STUDY TEXT:

Buying sardonyx, our opinion: this is the budget-friendly character pick. You are not buying fire or sparkle, you are buying pattern and history, so judge it on the boldness and contrast of the banding. Strong, clean stripes are what you want. At 6.5 to 7 on Mohs it is about as durable as peridot, and because it is opaque and tough enough for carving, it stands up well in cabochon pendants, signet rings and cameo brooches. If you want a stone with a genuine ancient soul for very little money, sardonyx is the quiet winner, and almost nobody else will be wearing one.

Spinel: The Royal Impostor

Spinel is the gem that got robbed for centuries, and it is the August stone we would actually point most people toward for a ring.

Here is the great gem-world scandal. Some of the most famous "rubies" in history are not rubies at all. The Black Prince's Ruby, the great red stone set in the front of the British Imperial State Crown, is a spinel. So is the Timur Ruby. For hundreds of years nobody could reliably tell fine red spinel from ruby, because they look almost identical and often came from the same mines in central Asia. Only modern gemology sorted them out, and by then the misnaming was written into crown jewels and museum labels everywhere. That is why spinel finally earned its place on the August list in 2016: long overdue recognition for a gem that had been hiding in plain sight inside the world's most important jewels.

Spinel comes in a wonderful range, from vivid "ruby" reds and hot pinks to cobalt blues, lavenders and steely greys. It is singly refractive with excellent clarity and a lively brilliance, and crucially it is almost never treated. While most ruby and sapphire on the market is heated, fine spinel is usually exactly what nature made, which is a rare and honest thing in the coloured-stone world.

YOUR INSTRUCTIONS:
Answer these from the text on sardonyx and spinel.
1. What is sardonyx's hardness on the Mohs scale?
2. In what year did spinel earn its place on the August list?
3. Which two famous red stones are named as being spinels?

RECORDS PROVIDED:
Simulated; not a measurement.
{"formula": "RaPbSn", "space_group": "P3m1", "property": "relaxed structure and formation energy", "method": {"name": "r²SCAN", "program": "dft", "known_error": "On alloys and other crystals with few anions or none in our tests, it missed measured formation enthalpies by 0.05 eV per atom and volumes by 1.5% on average."}, "notes": ["A learned potential took the relaxation's first steps, and DFT finished it. No distortion of lower symmetry was looked for, except any that an order of spins or orbitals brings, so the crystal may be unstable against one.", "The hull is built from a list of measured and predicted phases of these elements, in the same method. Most of those were relaxed by a learned potential and then loosely by DFT, which in a few left the potential's cell as it was.", "Without spin–orbit coupling, which lowers free atoms of Tl, Pb, Bi and Po, the cohesive energy is too high.", "The formation energy is relative to bcc Ra, fcc Pb and grey Sn.", "Our list of phases has no other structure of this formula, so none was compared.", "Nearly all the compounds of Ra from which the hull is built are copies of like elements' compounds, so a missing competing phase is likelier than usual.", "Radium has no stable isotope, so this crystal is radioactive.", "Without spin–orbit coupling, the gap in r²SCAN of a compound of Pb, Bi or Po can be far wider than the real one, as it is in PbTe and Bi₂Te₃.", "With spin–orbit coupling a gap in r²SCAN is usually too narrow, so it needn't be nearer the real one than the gap without."], "caution": "Some of these results are doubtful; see the notes after them.", "structure": {"cell": {"a": 4.86, "c": 5.771}, "sites": [["Ra", "1a", 0, 0, 0], ["Pb", "1b", "1/3", "2/3", 0.4029], ["Sn", "1c", "2/3", "1/3", 0.61]], "relaxed_in": "r²SCAN", "before_relaxation": {"source": "a guess, made by putting other elements into another crystal's structure, with its cell estimated from like compounds, by learned potentials and a fit to DFT's volumes", "space_group": "P3m1", "cell": {"a": 4.953, "c": 5.544}, "sites": [["Ra", "1a", 0, 0, 0], ["Pb", "1b", "1/3", "2/3", 0.4147], ["Sn", "1c", "2/3", "1/3", 0.6005]]}}, "values": {"formation_energy_eV_per_atom": -0.585, "energy_above_hull_meV_per_atom": 7, "cohesive_energy_eV_per_atom": 3.1, "band_gap_eV": 0.14, "gap_is_direct": false, "least_direct_gap_eV": 0.18, "density_g_per_cm3": 7.76, "volume_Å3_per_atom": 39.36, "magnetic_order": "none", "formation_energy_with_spin_orbit_eV_per_atom": -0.593, "band_gap_with_spin_orbit_eV": 0.0, "states_at_fermi_level_with_spin_orbit_per_eV_per_atom": 0.001, "dimensions_of_bonding": 3, "is_polar": true, "nearest_neighbours_Å": {"Pb–Sn": 3.05, "Ra–Sn": 3.6}, "neighbours": {"Ra": "3 Sn at 3.60 Å and 3 Pb at 3.64 Å", "Pb": "3 Sn at 3.05 Å and 3 Ra at 3.64 Å", "Sn": "3 Pb at 3.05 Å and 3 Ra at 3.60 Å"}, "lowest_mixture_of_other_formulas": [{"formula": "RaPb2", "space_group": "P-3m1", "share_of_atoms": 0.5, "formation_energy_eV_per_atom": -0.572, "structure_is_by_analogy": true}, {"formula": "RaSn2", "space_group": "P-3m1", "share_of_atoms": 0.5, "formation_energy_eV_per_atom": -0.613, "structure_is_by_analogy": true}], "energy_above_that_mixture_meV_per_atom": 7}, "notes_on_the_results": {"notes": ["The values with spin–orbit coupling rest on a further run, with no atom moved. All the others leave it out. The states at the Fermi level that it has with the coupling are averaged over about 0.1 eV, and the mesh of k-points doesn't resolve so few.", "With a gap as narrow as this crystal's, r²SCAN can put the wrong valley lowest, as it does in Ge.", "The relaxed crystal is itself among the listed phases, one built by analogy with a form of BaPbSn.", "No moments survive from a start with parallel spins.", "The band gap is indirect, from a point near k = (0.12, 0.03, 0.33) to a point near k = (0.28, 0, 0.13). The least direct gap lies at a point near k = (0.15, 0, 0.29). Here k is in the reciprocal axes of the conventional cell.", "With spin–orbit coupling it has no gap, as the valence and conduction bands touch."]}, "run_times": {"relaxation_and_ground_state": ["The learned potential PET-MAD, first guess at the structure, which DFT may not use (3 atoms): 14 s on 4 vCPUs (AMD EPYC).", "r²SCAN single point, 4 runs (3 atoms): from 6 s (5×5×5 k-mesh) to 29 s (100 k-points, spin-polarised) on 4 vCPUs (Intel Xeon), summing to 57 s.", "r²SCAN relaxation, 2 runs (3 atoms, 448 k-points): 15 s (2 steps) and 70 s (7 steps) on 4 vCPUs (Intel Xeon).", "r²SCAN single point with band energies, 5 runs (3 atoms, 243 k-points): from 11 s (bands at 26 k-points) to 28 s (bands at 133 k-points) on 4 vCPUs (Intel Xeon), summing to 83 s.", "r²SCAN+SOC single point with band energies (3 atoms, 5×5×5 k-mesh, bands at 10 k-points): 27 s on 4 vCPUs (Intel Xeon).", "r²SCAN+SOC single point with band energies (3 atoms, 5×5×5 k-mesh, with a search for the band edges over many further k-points): 54 s on 16 vCPUs (Intel Xeon).", "r²SCAN+SOC single point with density of states (3 atoms, 1,152 k-points): 75 s on 16 vCPUs (Intel Xeon).", "Together these used 52 vCPU-minutes."]}}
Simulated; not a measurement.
{"formula": "MnCrSbF6", "space_group": "C2/c", "property": "orbital make-up of the electronic states", "method": {"name": "r²SCAN+U (U = 1.7 eV on Mn and 1 eV on Cr), with Löwdin's projections of the states", "program": "our DFT code", "known_error": "In our tests on eleven compounds of Cr to Ni, VASP's U, which acts on other orbitals than our DFT code's, gave the d states 1 to 9 points more of the valence edge, in one made the lowest empty state another band's, and moved the d states' centre up by up to 0.4 eV and the anion's p down by up to 0.6 in the five where those were compared, while another choice of orbitals often changes a share by 10 to 60% of itself."}, "notes": ["Our DFT code projects the states on free atoms' orbitals, made orthogonal by Löwdin's method, and our own script averages over energy, so counts and shares are approximate.", "A shell's centre is the mean energy of the middle 80% of its filled states, over all its element's atoms, and its marks are the means around their 10% and 90% points. Its count includes its share of the bonds, so a formally empty shell has one too.", "What a shell has below the lowest energy that is counted, as in the 2s bands of N, O and F, is left out, so its count can be short.", "Energies are from the valence-band top, and states are counted down to −12 eV, or −17 for Sb 5s. A shell may have gaps between its marks, so its centre is a mean and needn't be a level. Weight in a distant band can pull a mark far out, and the centre too.", "The U lowers the filled states of the shell that it acts on and raises the empty ones, so these figures depend on its size.", "The shares of the highest filled and the lowest empty state are means over any states that are degenerate with them. Those within 0.3 eV can differ, since a flatter band nearby can outweigh that state.", "The rest of the states lies in shells that aren't named, such as most elements' outer s, or in no orbital, as between the atoms. Most metals' empty p shells aren't projected on, so their neighbours' counts and shares take in part of that weight.", "These states are calculated without spin–orbit coupling, which would split Sb 5p.", "The remaining notes are on the crystal's structure and ground state.", "In our tests on five chlorides and bromides, the gap in r²SCAN with a U was up to 1.5 eV too narrow. We have tested no fluoride, whose gap may be several eV too narrow.", "r²SCAN+U can choose the wrong magnetic order, or give one to a crystal that really has none.", "With a U, an order of the d orbitals can distort a crystal far more than it really does."], "caution": "The crystal's structure or ground state is in some doubt; see the notes after the results.", "values": {"filled_shells": {"Mn 3d": {"electrons_per_atom": 5.1, "centre_eV": -3.39, "lower_mark_eV": -6.5, "upper_mark_eV": -1.7}, "Cr 3d": {"electrons_per_atom": 4.3, "centre_eV": -1.49, "lower_mark_eV": -6.2, "upper_mark_eV": -0.1}, "Sb 5s": {"electrons_per_atom": 1.9, "centre_eV": -7.87, "lower_mark_eV": -10.5, "upper_mark_eV": -3.5}, "Sb 5p": {"electrons_per_atom": 1.6, "centre_eV": -3.1, "lower_mark_eV": -7.8, "upper_mark_eV": -0.3}, "F 2p": {"electrons_per_atom": 5.7, "centre_eV": -5.9, "lower_mark_eV": -7.5, "upper_mark_eV": -4.2}}, "shares_within_0.3_eV_of_the_valence_band_top_percent": {"Cr 3d": 73, "F 2p": 11, "Sb 5p": 8, "the rest": 7}, "shares_within_0.3_eV_of_the_conduction_band_bottom_percent": {"Sb 5p": 86, "F 2p": 7, "Cr 3d": 3, "Mn 3d": 1, "the rest": 3}, "shares_of_the_highest_filled_state_percent": {"Cr 3d": 68, "Sb 5p": 13, "F 2p": 12, "the rest": 6}, "shares_of_the_lowest_empty_state_percent": {"Sb 5p": 82, "F 2p": 6, "Cr 3d": 4, "Mn 3d": 1, "the rest": 8}}, "structure": {"cell": {"a": 6.054, "b": 9.086, "c": 10.884, "beta": 101.6}, "sites": [["Mn", "4e", 0, 0.3408, 0.25], ["Cr", "4e", 0, 0.6807, 0.25], ["Sb", "4a", 0, 0, 0], ["F", "8f", 0.0865, 0.4794, 0.6512], ["F", "8f", 0.1024, 0.1837, 0.1323], ["F", "8f", 0.1389, 0.1649, 0.654]], "relaxed_in": "r²SCAN+U (U = 1.7 eV on Mn and 1 eV on Cr)", "starting_structure": "a calculated one from the Alexandria database"}, "ground_state": {"method": "r²SCAN+U", "program": "our DFT code", "energy_above_hull_meV_per_atom": 306, "magnetic_order": "antiferromagnetic"}, "notes_on_the_results": {"notes": ["The remaining notes are on the crystal's structure and ground state.", "The crystal's relaxation began in space group P-31c with 18 atoms in the primitive cell, and didn't keep that symmetry.", "Started from a learned potential's guess instead, DFT relaxes the crystal into another form, with space group C2/c and 16.65 Å³ per atom, which is 9 meV per atom lower.", "Another structure of this formula, one from Alexandria in space group C2/c too but with its atoms arranged differently, lies 9 meV per atom below the crystal.", "The electrons with a U may settle in several states, and this is the lowest that a search found in this cell."]}, "run_times": {"this_property": ["Our DFT code, r²SCAN+U single point with density of states (36 atoms, 45 k-points, 396-point k-mesh for the density of states, spin-polarised): 6.3 min on 16 vCPUs (AMD EPYC)."]}}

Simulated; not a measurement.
{"formula": "LiAlB14", "space_group": "Imma", "property": "lattice thermal conductivity", "of": {"temperature_K": 600}, "method": {"name": "the phonons' Boltzmann equation with three-phonon, four-phonon and isotope scattering, and wave-like tunnelling between branches, on forces from r²SCAN", "program": "The DFT code, phono3py 4.13 and FourPhonon 1.3, with our own scripts for the force constants", "known_error": "In our test of r²SCAN near 300 K on 44 crystals that are bonded in three dimensions, it lay typically 13% above single crystals' measured values and 50% above polycrystals', and one in ten was off by a factor of 2."}, "notes": ["The crystal is taken as perfectly ordered, and any mixing of its elements on one kind of site, as in a solid solution, would usually lower the conductivity, and greatly if their masses differ widely.", "The conductivity is a mean over directions, for the perfect lattice as it is at 0 K, whether or not that survives to this temperature.", "The force constants were fitted to the forces in 46 randomly displaced supercells, with Born charges found by perturbation theory with r²SCAN.", "The strongest bonds set the cubic forces' share, which says little of a loosely held atom.", "The carriers' medians are weighted by the heat that each mode carries, and that of the free path needn't be the product of the other two. These medians follow whichever modes still carry the heat, so more scattering can raise them.", "Branches are counted from the lowest at each wavevector.", "The phonons' mesh has 150 wavevectors, and a listed mode's share of the heat is that of all its equivalent wavevectors together. The modes nearest Γ also stand for the longer waves that the mesh misses, so their shares, and those of the lowest frequencies, depend on the mesh. The four-phonon rates are sampled at random, so the lifetime and share of a mode that is scattered mostly that way can be far off.", "Tunnelling between branches is in the conductivity, and is left out of the shares of the heat and of the medians.", "Wavevectors q are in the reciprocal axes of the conventional cell. After ≡ comes the shortest equivalent one.", "The remaining notes are on the crystal's structure and ground state.", "The gap in r²SCAN is typically 20 to 30% too narrow, by our tests."], "caution": "Some of these results are doubtful; see the notes after them.", "values": {"conductivity_W_per_m_K": 4.5, "conductivity_by_axis_W_per_m_K": {"a": 5.7, "b": 3.0, "c": 4.8}, "isotopically_pure_conductivity_W_per_m_K": 4.8, "conductivity_in_100_nm_grains_W_per_m_K": 4.2, "conductivity_by_axis_within_one_100_nm_grain_W_per_m_K": {"a": 5.2, "b": 3.0, "c": 4.4}, "frequency_below_which_heat_is_carried_in_100_nm_grains_cm-1": {"50%": 305, "90%": 668}, "percent_of_heat_by_the_lowest_three_branches_in_100_nm_grains": 20, "lattice_thermal_diffusivity_mm2_per_s": 1.0, "isochoric_heat_capacity_MJ_per_m3_K": 4.37, "heat_carriers": {"median_free_path_nm": 3.1, "median_speed_km_per_s": 4.3, "median_lifetime_ps": 0.83, "percent_of_heat_capacity_that_carries_half_the_heat": 2.4}, "frequency_below_which_heat_is_carried_cm-1": {"50%": 278, "90%": 663}, "percent_of_heat_by_frequency_cm-1": {"0 to 100": 7, "100 to 200": 33, "200 to 300": 13, "300 to 400": 14, "400 to 500": 11, "500 to 600": 4, "600 to 700": 11, "700 to 800": 4, "over 800": 3}, "percent_of_heat_by_branch": {"1": 1, "2": 7, "3": 15, "4": 7, "5": 3, "6": 4, "7 to 96": 62}, "modes_that_carry_the_most_heat": [{"branch": 3, "at": "q = (1/5, 0, 0)", "equivalent_wavevectors": 2, "frequency_cm-1": 110, "speed_km_per_s": 8.6, "lifetime_ps": 6.6, "percent_of_heat": 7.3}, {"branch": 4, "at": "q = (0, 0, 1/5)", "equivalent_wavevectors": 2, "frequency_cm-1": 109, "speed_km_per_s": 13, "lifetime_ps": 2.8, "percent_of_heat": 4.1}, {"branch": 3, "at": "q = (1/5, 0, 1/5)", "equivalent_wavevectors": 4, "frequency_cm-1": 118, "speed_km_per_s": 6.1, "lifetime_ps": 3.6, "percent_of_heat": 3.1}, {"branch": 2, "at": "q = (0, 0, 1/5)", "equivalent_wavevectors": 2, "frequency_cm-1": 64, "speed_km_per_s": 7.8, "lifetime_ps": 4.7, "percent_of_heat": 2.7}, {"branch": 8, "at": "q = (1/5, 0, 1/5)", "equivalent_wavevectors": 4, "frequency_cm-1": 194, "speed_km_per_s": 6.2, "lifetime_ps": 2.9, "percent_of_heat": 2.6}, {"branch": 6, "at": "q = (0, 1/3, 1/5)", "equivalent_wavevectors": 4, "frequency_cm-1": 168, "speed_km_per_s": 9.2, "lifetime_ps": 0.74, "percent_of_heat": 1.4}, {"branch": 4, "at": "q = (0, 1/3, 1/5)", "equivalent_wavevectors": 4, "frequency_cm-1": 132, "speed_km_per_s": 6.8, "lifetime_ps": 1.2, "percent_of_heat": 1.3}, {"branch": 3, "at": "q = (1/5, 1/3, 1/5)", "equivalent_wavevectors": 8, "frequency_cm-1": 148, "speed_km_per_s": 5.7, "lifetime_ps": 0.84, "percent_of_heat": 1.2}], "heat_capacity_weighted_anharmonic_linewidth_percent_of_frequency": 3.8, "that_linewidth_without_four_phonon_scattering_percent": 1.7, "cubic_forces_at_classical_thermal_displacements_percent_of_harmonic": 17, "four_phonon_percent_of_heat_carrying_phonons_scattering": 22, "tunnelling_percent_of_conductivity": 28}, "structure": {"cell": {"a": 5.84, "b": 10.319, "c": 8.12}, "sites": [["Li", "4e", 0, 0.25, 0.6493], ["Al", "4c", 0.25, 0.25, 0.25], ["B", "8h", 0, 0.0856, 0.1696], ["B", "8h", 0, 0.1498, 0.3802], ["B", "8h", 0, 0.1665, 0.9678], ["B", "16j", 0.1589, 0.0622, 0.8357], ["B", "16j", 0.2489, 0.0799, 0.0435]], "relaxed_in": "r²SCAN", "starting_structure": "a calculated one from the Materials Project"}, "ground_state": {"method": "r²SCAN", "program": "dft", "energy_above_hull_meV_per_atom": 0, "magnetic_order": "none"}, "notes_on_the_results": {"notes": ["The conductivity would be 41% higher without four-phonon scattering, and 1% lower in the relaxation-time approximation.", "Our own correction for the longest sound waves, which phono3py's mesh samples poorly, gives 9% of the conductivity.", "The grains' walls are taken to scatter every phonon. The conductivity in grains includes 1.3 W/(m K) of tunnelling, which was calculated again with the walls' scattering added to the modes' widths. The values by axis within one grain include tunnelling.", "Tunnelling isn't calculated again for the mean values without four-phonon scattering and with one isotope of each element, but is held at 1.3 W/(m K).", "By the fitted force constants, the lowest optical mode at Γ is 53 cm⁻¹, moving the atoms mostly along a, with 87% of its kinetic energy on Li and 12% on Al; and the lowest mode of the waves that double the cell, at the zone-boundary point q = (0, 0, 1) ≡ (0, 1, 0), is 54 cm⁻¹, moving the atoms mostly along a, with 78% of its kinetic energy on Li and 22% on Al. A mode can be low because its atoms are heavy, so these shares needn't show which atom is held most loosely.", "The widths and the four-phonon share may be too high, and the conductivity too low, since the crystal has stiff bonds, with phonons up to 1075 cm⁻¹, and where such bonds swing, as in a molecular ion, this method can overstate four-phonon scattering.", "A separate calculation of its harmonic spectrum, by frozen waves, found no imaginary mode at its own wavevectors."]}, "run_times": {"this_property": ["Drawing of randomly displaced supercells: 4 s on 4 vCPUs (AMD EPYC).", "r²SCAN single point, 50 runs: from 7 s (96 atoms, 2×2×2 k-mesh) to 35 s (160 atoms, 18 k-points) on 16 vCPUs (AMD EPYC), summing to 12 min.", "r²SCAN DFPT permittivity and Born charges with their ground state (32 atoms, 72 k-points, further k-points of its own for the field's response): 15 s on 16 vCPUs (AMD EPYC).", "phono3py and FourPhonon, phonon Boltzmann transport with three-phonon scattering and randomly sampled four-phonon processes, after a fit of force constants to given forces (32 atoms, 150 three-phonon q-points): 5.6 min on 16 vCPUs (AMD EPYC).", "Together these used 4.7 vCPU-hours."]}}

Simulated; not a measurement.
{"formula": "Mg4TeSe2S", "space_group": "P-4m2", "property": "point defect", "of": {"defect": "S vacancy"}, "method": {"name": "HSE06 supercell at one k-point, with the atoms held where r²SCAN+rVV10 left them after a search in PBEsol, and corrected for its size", "program": "VASP 6.6.1, with our DFT code for the band gap and the permittivities, and pydefect 0.10.1 for the correction", "known_error": "Seven anion vacancies' levels were 0.5 eV from measured ones on average."}, "notes": ["Charges from +2 to −2 were calculated, in a supercell of 48 atoms whose images lie 9.5 Å apart. There, at one mean-value k-point, away from Γ, VASP relaxed 13 defect structures with PBEsol, and then, with r²SCAN+rVV10, the best at each charge that the defect held. A relaxation stops, often at its first step in the second functional, once it is predicted to gain under 4 meV more in the first or 8 meV in the second, and that gain is counted. One that runs out of steps may have up to 50 meV left. The size correction (after Kumagai and Oba) uses a static permittivity of 6.8 to 6.9 by axis.", "The remaining notes are on the crystal's structure and ground state.", "The gap in r²SCAN+rVV10 is typically 20 to 30% too narrow, by our tests."], "caution": "Some of these results are doubtful; see the notes after them.", "structure": {"cell": {"a": 4.259, "c": 11.794}, "sites": [["Mg", "2g", 0, 0.5, 0.1467], ["Mg", "2g", 0, 0.5, 0.6077], ["Te", "1a", 0, 0, 0], ["Se", "2f", 0.5, 0.5, 0.2702], ["S", "1d", 0, 0, 0.5]], "relaxed_in": "r²SCAN+rVV10", "starting_structure": "a calculated one, made by putting other elements into a structure from the Materials Project or the Crystallography Open Database and relaxing it with the learned potential PET-OMat"}, "values": {"host_band_gap_eV": 2.86, "stable_charges": [2, 0], "further_charges_may_be_stable": true, "transition_levels": [{"charges": "+2/0", "above_valence_band_eV": 1.27, "below_conduction_band_eV": 1.6}]}, "ground_state": {"method": "r²SCAN+rVV10", "program": "our DFT code", "energy_above_hull_meV_per_atom": 48, "magnetic_order": "none"}, "notes_on_the_results": {"notes": ["VASP then ran HSE06 on four of the defect's structures and on the perfect cell, with the atoms held. Those are the states that were stable in r²SCAN or might become so, and the hybrid hasn't tested any other charge. The valence-band top is the perfect cell's highest level, moved by r²SCAN's step from its k-point to the true top, and the gap of 2.9 eV is HSE06's by our DFT code. These values leave out spin–orbit coupling, which narrows the ground state's gap by 0.05 eV.", "As the Fermi level rises through the gap, the defect's charge goes from +2 to 0. (+2/0) lies 1.27 eV above the valence-band top and 1.60 eV below the conduction-band bottom. It takes more than one electron at once, but there the charge +1 lies 0.05 eV higher, so near that a negative U isn't shown. No negative state was found to be stable in the gap (though the crossing (0/−1) lies only 0.11 eV inside the conduction band).", "Counting from the valence-band top, the study from r²SCAN+rVV10's energies, in the same gap, has (+2/+1) at 1.12 eV; (+1/0) at 1.20 eV.", "At a charge of +2, its 4 nearest Mg (at first 2.48 Å away) move about 0.7 Å outwards. At a charge of 0, its 4 nearest Mg (at first 2.48 Å away) move about 0.2 Å inwards.", "HSE06 often makes so wide a gap too narrow, by a few tenths of an eV or, in the widest, by over 2 eV, so levels may lie further from one edge or both than is given, and one just inside the true gap may be missed."]}, "run_times": {"this_property": ["Our DFT code, r²SCAN single point, 2 runs (8 atoms): 8 s (50 k-points) and 14 s (196 k-points) on 4 vCPUs (AMD EPYC).", "Our DFT code, r²SCAN single point with band energies, 2 runs (8 atoms, 50 k-points): 8 s (bands at 11 k-points) and 14 s (bands at 41 k-points) on 4 vCPUs (AMD EPYC).", "Our DFT code, HSE06 single point with band energies (8 atoms, 50 k-points, bands at 3 k-points): 52 s on 16 vCPUs (AMD EPYC).", "Our DFT code, r²SCAN single point with band energies (8 atoms, 147 k-points, bands at 4 k-points): 11 s on 4 vCPUs (AMD EPYC).", "Our DFT code, r²SCAN DFPT Γ-point phonons, permittivity and Born charges with their ground state (8 atoms, 100 k-points, further k-points of its own for the field's response): 35 s on 16 vCPUs (AMD EPYC).", "pydefect, finite-size charge corrections, 17 runs: 2 to 5 s each on 4 vCPUs, summing to 44 s.", "Its runs, timed or not, include those on the perfect crystal, and the semilocal search for the defect's structures."]}}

ANSWER BOX:
1. 6.5 to 7
2. 2016
3. The Black Prince's Ruby and the Timur Ruby